This is a continuation of the previous post. The typical response to Mwozlaslotha mwalevo, s’achishi (“A fair wind has blown you to me”) is:
Sakeslo mwalevo! Snlwi sho awnlevoyovamwaleri ka!
sa-ke-slo
hang-INTENS–3s
mwale-vo
wind-true
sn-lw-i-Ø
FUT-sad-1s–3s.A
sho
when
a-wn-le-voyo-va-mwale-ri
NEG-pick-away-fruit-LOC.APPL-wind-1p
ka
NEG
The word sakeslo, which I’ve translated as “indeed”, is really the postural verb sanyo “to hang” plus an intensive suffix. Nitherian has several other postural verbs, including pino “to stand”, cho “to sit”, and ymvo “to sit cross-legged”. In addition to their literal meanings, these verbs are the usual way to assert the existence of things or describe their location; instead of “there’s a tree in the field”, you say “a tree stands in the field”. Different kinds of things use different postural verbs: trees “stand”, houses and rocks “sit”, ropes “sit cross-legged”, and the wind “hangs”.
The idiomatic compound ownlevoyovaso, literally “pick fruit off of”, means to take advantage of a situation.

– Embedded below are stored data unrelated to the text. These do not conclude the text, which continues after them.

Simulation summary

[r2SCAN+rVV10] methylated amorphous SiO2 with 2.8 Si-CH3/nm² and 1.4 OH/nm² (model of SiOCH), H2 adsorbed on a full inhibitor layer of pivalic acid (bound by tBuCOOH + OH* → C5H9O2* + H2O; 0.7 per nm²), 1.45 nm² surface unit cell (remark: one patch of a glass that a learned potential made; the slab may have a lower form): shortest distance from the molecule's H to the surface's O = 2.91 Å, net Bader charge of the adsorbed molecule = 0.00 e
Calculated properties

crystal  symmetry  system  functional  remark  result
ordered Sn₀.₅Ge₀.₅  #8  neutral Li interstitial, 36-atom supercell, Sn-rich conditions  DFT-LDA  doubtful: it includes the strain energy of another functional's geometry  energy of formation -0.5 eV
La2ScGe2  P4/mbm  (100) surface, 14.9 Å film  DFT-LDA  doubtful: it includes the strain energy of another functional's geometry  surface energy per unit area 1.4 J/m2
BeP₂(001)  #15  3.7 Å slab  r2SCAN meta-GGA  -  mean nearest-neighbour (NN) spacing 2.161 Å; film thickness t from the outermost nuclear positions 2.995 Å; shortest interatomic contact 2.112 Å
ZrMn₆Ge₆(101̄1)  #191  11.5 Å slab  GGA-PBEsol  -  work function 4.6 eV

FrLiHgS2 (I-4m2), +1.5% shear strain between [110] and [001]; LDA; computed smallest direct gap: 0.929 eV
tetragonal NbNi2Cu (P4/mmm, No. 123); HSE06; elastic constant C13: 167.7 GPa; elastic constant C33: 241.4 GPa; elastic constant C44: 89.77 GPa; Poisson's ratio (Hill average): 0.385; longitudinal speed of sound in a polycrystal: 5.264 km/s; transverse speed of sound in a polycrystal: 2.277 km/s
hexagonal Ti2RuNiAl2 (P-6m2, No. 187); OFR2; volume: 14.1 Å³ per atom
rhombohedral SrAuO2 (R-3m, No. 166); GGA-PBEsol; density of states within about 0.4 eV of the Fermi level: 1.103 states/eV per atom; highest zone-centre vibration of the computed cell: 679.2 cm⁻¹
tetragonal Nb3Mo5 (P-4m2, No. 115); HISS; computed band gap: 0.00 eV
BSi2As (I-42d), +1.5% biaxial strain in the (001) plane; HSE06; strain normal to the (001) plane: -0.967 %
trigonal Ag2AuSn2 (P3m1, No. 156); WC (remark: doubtful: it includes the strain energy of another functional's geometry); formation energy: -0.01 eV per atom
tetragonal HfVPd2Si4 (P4/mmm, No. 123); GGA-PBEsol; lowest optical phonon at the zone centre (negative if imaginary): 68.38 cm⁻¹
SnPt3S8 (C2/m); BEEF-vdW (remark: doubtful: it relaxed to a cell whose proportions differ from the given one's by over 8%); formation energy: -0.40 eV per atom
monoclinic Mg2ScPd2 (C2/m, No. 12); HISS+SOC (remark: doubtful: it relaxed to a cell whose proportions differ from the given one's by over 8%); density of states within about 0.2 eV of the Fermi level: 0.327 states/eV per atom
rhombohedral PbSb2Te4 (R-3m, No. 166); r²SCAN+rVV10; lowest optical phonon at the zone centre (negative if imaginary): 33.08 cm⁻¹
CsKTl2Pb2 (P4mm); LDA; bulk modulus: 17 GPa
hexagonal barium silicide (BaSi2) (P6/mmm, No. 191), -1% strain applied along the [11-20] axis; GGA-PBEsol; density of states within about 0.2 eV of the Fermi level: 0.579 states/eV per atom; mean Fermi velocity: 5.489 10⁵ m/s; energy relative to the unstrained cell: 0.335 meV/atom; uniaxial stress, positive in tension: -0.519 GPa
cubic Ag3SO4F (P-43m, No. 215); HSE06; volume: 14.4 Å³ per atom
Ag3CuCl4 (I-42m), +3.6% biaxial strain in the (100) plane; GFN1-xTB (tight binding); energy relative to the unstrained cell: 4.547 meV/atom; mean in-plane stress, positive in tension: 0.833 GPa
orthorhombic La2PtNiZn4 (Amm2, No. 38), cell parameters taken from La2PtAuZn4; HSE12; density of states within about 0.2 eV of the Fermi level: 0.421 states/eV per atom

formula  symmetry  system  method  remark  result
MoPt3Cu2  P4/mmm, No. 123  (101) surface plane, 5.3 Å thick layer  r²SCAN  -  vacuum work function 5.24 eV
In5GaP4Sb2  P3m1, No. 156  neutral missing indium atom (v_In) (site 5 of 5), cell size N_atoms = 36  HSEsol  -  computed ε(lowest unoccupied) − ε(highest occupied) 0.000 eV
Na2HOBr  P2_1/m, No. 11  neutral missing bromine atom (v_Br), cell size N_atoms = 30  HSE  doubtful: the run may have ended in a false, metastable or unconverged electronic or spin state  computed width of the largest electronic gap close to EF 3.433 eV; computed ε(lowest unoccupied) − ε(highest occupied) 0.000 eV; net magnetic moment of the simulation cell (spin only) 0.500 Bohr magnetons; maximum site-projected spin moment 0.008 Bohr magnetons
W2MoAl  Ama2, No. 40  iron atom occupying a molybdenum lattice site (Fe_Mo), site fraction 1/8  HSE  -  ΔE_sub 2.56 eV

First-principles data

- bare W(110) versus amorphous Si3N4 with 4.3 NH2 and 4.3 NH per nm², initial uptake of bis(tert-butylimido)bis(dimethylamido)molybdenum after the inhibitor bis(dimethylamino)dimethylsilane (100 Pa; a layer with a one-molecule gap in each cell wherever it stays), precursor at 10 Pa: transition-state theory on rev-vdW-DF2//r²SCAN+rVV10 (no better than guessing on published processes) (remark: this method missed its lab check on sticking probabilities; first steps on ideal surfaces, not a film's selectivity; one patch of a glass that a learned potential made; the slab has a lower form; this approach missed its lab check on selectivity; uptake on W(110) may be too high) log10 of the W(110)/Si$_{3}$N$_{4}$ uptake rate ratio at 150 °C 6.9, log10 of the W(110)/Si$_{3}$N$_{4}$ uptake rate ratio at 250 °C 7.3, log10 of the W(110)/Si$_{3}$N$_{4}$ uptake rate ratio at 350 °C 7.6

Computed values

| formula | system | method | remark | result |
|---|---|---|---|---|
| mono-H-terminated Si(100)-(2×1) (one H bonded to each dimer atom) | etch step (*Si)2(*SiH)SiH + H2O(g) → (*Si)(*SiH)SiH(OH) + *SiH (H2O breaking the Si-Si back bond), surface unit cell of 1.18 nm² | r2SCAN+rVV10 | not checked against measurements | adsorption energy before reaction (negative if bound) -0.25 eV; reaction energy from the separated reactants to the product -0.06 eV |
| α-cristobalite SiO2(101) with 4.9 single silanols per nm² | etch step (*O)2SiF2 + FNO(g) → (*O)SiF3 + *ONO (FNO breaking the Si-O back bond; once the site has reacted with 1 HF), 1.63 nm² cell | RPBE//r2SCAN+rVV10 | not checked against measurements | reactant adsorption energy (negative if bound) -0.13 eV; reaction energy from separated reactants to product 0.44 eV; E(product) − E(separated reactants) at the best site found 0.30 eV |
| clean GaAs(001)-c(4×4)β surface | reaction Si2H6(g) → SiH3* + SiH3* (dissociative adsorption) at the two atoms of one dimer (bare As and bare As), dimer at the centre of its block, simulation cell of 1.28 nm² | rev-vdW-DF2//r2SCAN+rVV10 | not checked against measurements | adsorption energy before reaction (negative if bound) -0.32 eV |
| GaN(0001), with three F for every four top Ga atoms | etch step *GaF + HF(g) → *GaF-F + H (on 1 N) (HF splitting its H-F bond), N site with initial N–Ga bond lengths of 1.95, 1.95, 1.95 and 1.97 Å, cell area 1.05 nm² | rev-vdW-DF2//r2SCAN+rVV10 | not checked against measurements; the polar slab has an unscreened field | adsorption energy before reaction (negative if bound) -1.05 eV; reaction energy from the separated reactants to the product -0.28 eV |
| HfO2(-111) (monoclinic phase, bare surface) | etch step Br2(g) → Br (on 1 Hf and 1 O) + Br (on 2 Hf) (Br2 breaking its Br-Br bond), surface unit cell of 1.31 nm² | ωB97M-V//r2SCAN+rVV10 | not checked against measurements | adsorption energy before reaction (negative if bound) -0.67 eV; reaction energy from the separated reactants to the product -1.12 eV |
| chlorine-terminated Si(001)-2×1 surface | reaction Ge2H6(g) + Cl* → GeH3* + GeH3Cl(g) (exchange with a surface group; the two bonds swap partners) at a surface Ge atom next to Ge, surface cell area 2.36 nm² | rev-vdW-DF2//r2SCAN+rVV10 | not checked against measurements | adsorption energy before reaction (negative if bound) -0.22 eV; reaction energy after desorption of the gaseous product, relative to the separated reactants -0.30 eV; reaction energy to the adsorbed product state, referenced to the separated reactants, before desorption -0.15 eV |
| 4H-SiC(0001) surface with each topmost Si atom terminated by one H atom | etch step (*C)3SiH + CF3(g) → (*C)3Si• + CHF3(g) (CF3• taking H), 0.98 nm² supercell | RPBE//r2SCAN+rVV10 | not checked against measurements; on the hexagonally stacked one of this polytype's two terraces | reactant adsorption energy (negative if bound) 0.09 eV; relative energy of the separated products (separated reactants = 0) -0.80 eV; E(adsorbed products) − E(separated reactants) -0.78 eV; desorption energy E_des of the volatile product -0.02 eV |
| amorphous-phase Al2O3, θ(F) = 7.2 nm⁻² | ligand transfer F* + AlCl(CH3)2 → Cl* + AlF(CH3)2, which hands Cl to a top Al atom (originally bonded to 2 O and 2 F), surface unit cell of 1.11 nm² | r2SCAN+rVV10 | not checked against measurements; one patch of a glass that a learned potential made; the surface is metastable, as it has a lower form | adsorption energy before reaction (negative if bound) -1.98 eV; ΔE_r from isolated reactants to desorbed products 0.02 eV; reaction energy to the adsorbed products, referenced to the separated reactants, excluding desorption -1.25 eV; ΔE_des of the gaseous product 1.27 eV |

Crystal & Space group & Case & Functional & Result & experimental value \\
\hline
SnO$_{2}$ & I4/m, tetragonal & - & SOGGA & average volume per atom 15.1 Å3/atom & SnO2 (P42/mnm): volume 11.91 Å³/atom (diffraction) \\
SnGeSi$_{6}$ & Pmm2, orthorhombic & under 3 GPa & hybrid DFT (HSE06) & lattice parameter a 3.914 angstrom; b-axis lattice constant 3.914 angstrom; lattice parameter c 11.12 angstrom; ρ 3.506 g/cm^3; mean nearest-neighbour distance 2.375 angstrom; minimum distance from Ge to its nearest neighbors 2.388 angstrom & - \\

Formula & Symmetry & Method & Result \\
\hline
triclinic CaMn$_{3}$GaAl$_{7}$Te$_{16}$ & P1, #1 & r2SCAN & D$_{calc}$ 4.53 g/cm^3; decomposition energy ΔE$_{d}$ (compound minus competing phases) 47 meV atom⁻¹; cohesive energy 3.33 eV per atom \\
BaBiO3 & Pnnm & r2SCAN & ΔE$_{f}$ -1.9 eV per atom \\
ScNiAl2 & Cmcm & r²SCAN+rVV10 & mean atomic volume 16 Å³/atom \\
tetragonal Hf$_{18}$Te$_{17}$ & P4mm, #99 & r²SCAN+D3 & E$_{exfol}$ 32.8 meV Å⁻²; non-dispersion part of the exfoliation energy 7.2 meV Å⁻² \\
rhombohedral CaUO$_{4}$ & - & DD-r²SCANH with spin-orbit coupling & theoretical band gap 3.9 eV \\
orthorhombic CsNb$_{3}$O$_{7}$ & Pnma, #62 & r2SCAN & shear modulus 28 GPa; E 70 GPa \\
tetragonal BaOs$_{2}$B$_{2}$ & I4/mmm, #139 & r2SCAN & D$_{calc}$ 9.73 g/cm^3; decomposition energy ΔE$_{d}$ (compound minus competing phases) -16 meV atom⁻¹; cohesive energy 6.40 eV per atom; electronic density of states at the Fermi level N(E$_{F}$) 0.72 per eV per atom \\
orthorhombic TiWO$_{5}$ & Cmcm, #63 & r²SCAN+U & ΔE$_{f}$ -2.6 eV per atom \\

With HSE06+D3, we obtain for trigonal Sn2Na2Rb2Sb2BrCl (space group P-3m1, No. 164) a calculated band gap of 1.71 eV.
With DFT (r2SCAN), we obtain for orthorhombic BiLa3O7 (space group Cmcm, No. 63) a volumetric mass density of 7.09 g/cc, a formation energy with respect to competing phases of 10 meV atom⁻¹ and an energy of cohesion of 6.01 eV atom⁻¹.
Calculations on cubic bismuth monotelluride (BiTe) (space group Fm-3m, No. 225) with r2SCAN+rVV10, from the optical spectrum yield an intraband plasma frequency of 10.19 eV.
With hybrid DFT (HSE06), we obtain for rhombohedral InCdPS (space group R3m, No. 160) (non-spin-polarized) a calculated direct gap Eg^dir of 1.32 eV and a volumetric mass density of 4.70 g/cc.
Calculations on hexagonal Al3IrTa2 (space group P6_3/mmc, No. 194) with DFT-PBEsol yield an enthalpy of formation of -0.56 eV atom⁻¹.
Calculations on rhombohedral RhCrBi2O6 (space group R3, No. 146) (wavelength: 193) with HSE06 with independent particles, at long wavelengths yield a HSE06 independent-particle refractive index in the long-wavelength limit of 2.51 and a static birefringence Δn (HSE06, IPA) of 0.051.
Calculations on rhombohedral Ba6N2Se3 (space group R-3c, No. 167) with hybrid DFT (HSE06) yield a calculated direct gap Eg^dir of 2.60 eV, a volumetric mass density of 5.38 g/cc and a formation energy with respect to competing phases of 12 meV atom⁻¹.
With DFT (r2SCAN), we obtain for V11ReSi4 (space group P-4m2) a shear modulus of elasticity of 98 GPa and a Young's modulus of 255 GPa.
With DFT (r2SCAN), we obtain for monoclinic hafnium titanate (HfTiO4) (space group P2_1, No. 4) an enthalpy of formation of -3.52 eV atom⁻¹. When HfTiO4 (orthorhombic alpha-PbO2 type, disordered, Pbcn) is measured, the formation enthalpy is -2034 kJ/mol (powder, 298 K, oxide-melt solution calorimetry with tabulated oxide enthalpies).
With perturbation theory (r2SCAN), we obtain for Y3AlTe4Se2 (space group Cmc21) (temperature: 900, bands: hse06, carriers: holes, doping: 19) an ε_inf specified in the AMSET settings of 8.0.
With DFT (r2SCAN), we obtain for triclinic Co5Si9P (space group P-1, No. 2) a volume of 12.4 A^3/atom.
Calculations on rhombohedral RbTe2O6 (space group R-3m, No. 166) with r2SCAN, of the electrons alone, at long wavelengths yield a birefringence δ of 0.371 and an index of refraction of 2.340.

Simulation summary

compound, symmetry, system, functional, result
β-gallium selenide, -, "+1.6% biaxial strain in the (0001) plane, other dimensions held", PBE+D3(BJ), E(ε) − E(0) 3.665 meV/atom; average of the two in-plane principal stresses (tension taken as positive) 1.689 GPa
ZnMg2O3, I4/mmm, +1.5% shear strain between [001] and [110], MACE-MPA-0 (machine-learned potential), E(ε) − E(0) 0.787 meV/atom; τ 1.708 GPa
Te2As2S, C2/m, "+2.4% biaxial strain in the (100) plane, other dimensions held", LDA, E(ε) − E(0) 10.03 meV/atom; average of the two in-plane principal stresses (tension taken as positive) 2.554 GPa
ordered PtS0.5Te0.5, -, "two-dimensional structure, -1% uniaxial strain along a shortest lattice vector", PET-OMat-S (machine-learned potential), E(ε) − E(0) 0.405 meV/atom; uniaxial stress (tension positive) -0.484 N/m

DFT results

## VMo (space group #221), superlattice with a 1 + 1 repeat
PET-OMAD-S (machine-learned potential) results
cell volume per atom: 14.0 A^3/atom

## AlN (aluminum nitride) (space group #225), biaxially strained by +1% in the (001) plane
WC results
cell volume per atom: 8.4 A^3/atom
experiment: unstrained AlN (P63mc): volume = 10.43 Å³/atom (diffraction)

## half-Heusler TaRuSb, uniaxial [001] strain of +2.4%
r²SCAN results
cell volume per atom: 19.6 A^3/atom

## ZrCo3Al2 (space group P4/mmm)
SevenNet-0 (machine-learned potential) results
cell volume per atom: 13.3 A^3/atom

## NbAgAu (space group P63/mmc)
PBEsol results
cell volume per atom: 16.7 A^3/atom

## Li3H2F (space group #164)
PET-MAD-S 1.6 (machine-learned potential) results
cell volume per atom: 8.0 A^3/atom

## Sr2AgGa3 (space group #187)
r²SCAN results
cell volume per atom: 25.9 A^3/atom

## SrIn2O4 (space group Pnma), -2% biaxial strain in the (010) plane
r²SCAN results
cell volume per atom: 12.9 A^3/atom
experiment: unstrained SrIn2O4 (Pnma): volume = 13.10 Å³/atom (diffraction)

## Hf2AlN3 (space group #71)
BEEF-vdW results
cell volume per atom: 10.8 A^3/atom

## CsCl-type ruthenium aluminide
WC results
cell volume per atom: 13.3 A^3/atom
experiment: volume = 13.39 Å³/atom (diffraction)

## Si3C (space group #156), at 15 gigapascals
SCAN results
cell volume per atom: 13.2 A^3/atom

## Ir7Ga (space group #225)
PET-OMat-S (machine-learned potential) results
cell volume per atom: 14.5 A^3/atom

The usual way of forming a negative in Nitherian is by applying one of its negative prefixes, a- in this case, to the verb. However, speakers will often reinforce this by adding the negative particle ka after the verb. This particle originally meant “seed”, but speakers used it so much in negative sentences to mean “not even the smallest amount” that it simply became a negative intensifier.